ABCD is a parallelogram whose diagonals intersect at O. If P is any point on BO, prove that: (i) ar (∆ADO) = ar (∆CDO) (ii) ar (∆ABP) = ar (∆CBP)
Answers
Given: ABCD be a parallelogram whose diagonal intersect at O.
To Prove: (1) ar(ΔADO) = ar(ΔCDO) (2) ar(ΔABP) = ar(ΔCBP)
Proof :
AC is the diagonal of the parallelogram.
∴ AO = OC [Diagonal of a parallelogram bisect each other]
O is the midpoint of AC Þ DO is the median.
⇒ ar(ΔADO) = ar(ΔCDO) [Median of a triangle divides it into two triangles of equal area.] --------- (1)
Similarly BO is the median of ΔABC.
⇒ ar(ΔABO) = ar(ΔBCO) [Median of a triangle divides it into two triangles of equal area.] --------- (2)
P is a point on BO. Therefore, OP is also the median of ΔAPC.

========================

▶ [Exercise objective]: According to the parallelogram proof, which line is the median of ΔABC?

========================

First-principles data

Q: What does HSE12s give for a (11-20)-oriented surface of copper iridium sulfide (CuIrS2) (R-3m, rhombohedral) (14.3 Å thin film)?
A: The ionisation energy is 5.9 eV.

Q: What does DFT-r2SCAN give for a (010)-oriented surface of bismuth indium sulfide (BiIn3S6) (P21/m, monoclinic) (5.8 Å thin film)?
A: The ionisation energy is 5.7 eV.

========================

▶ [Task output]: BO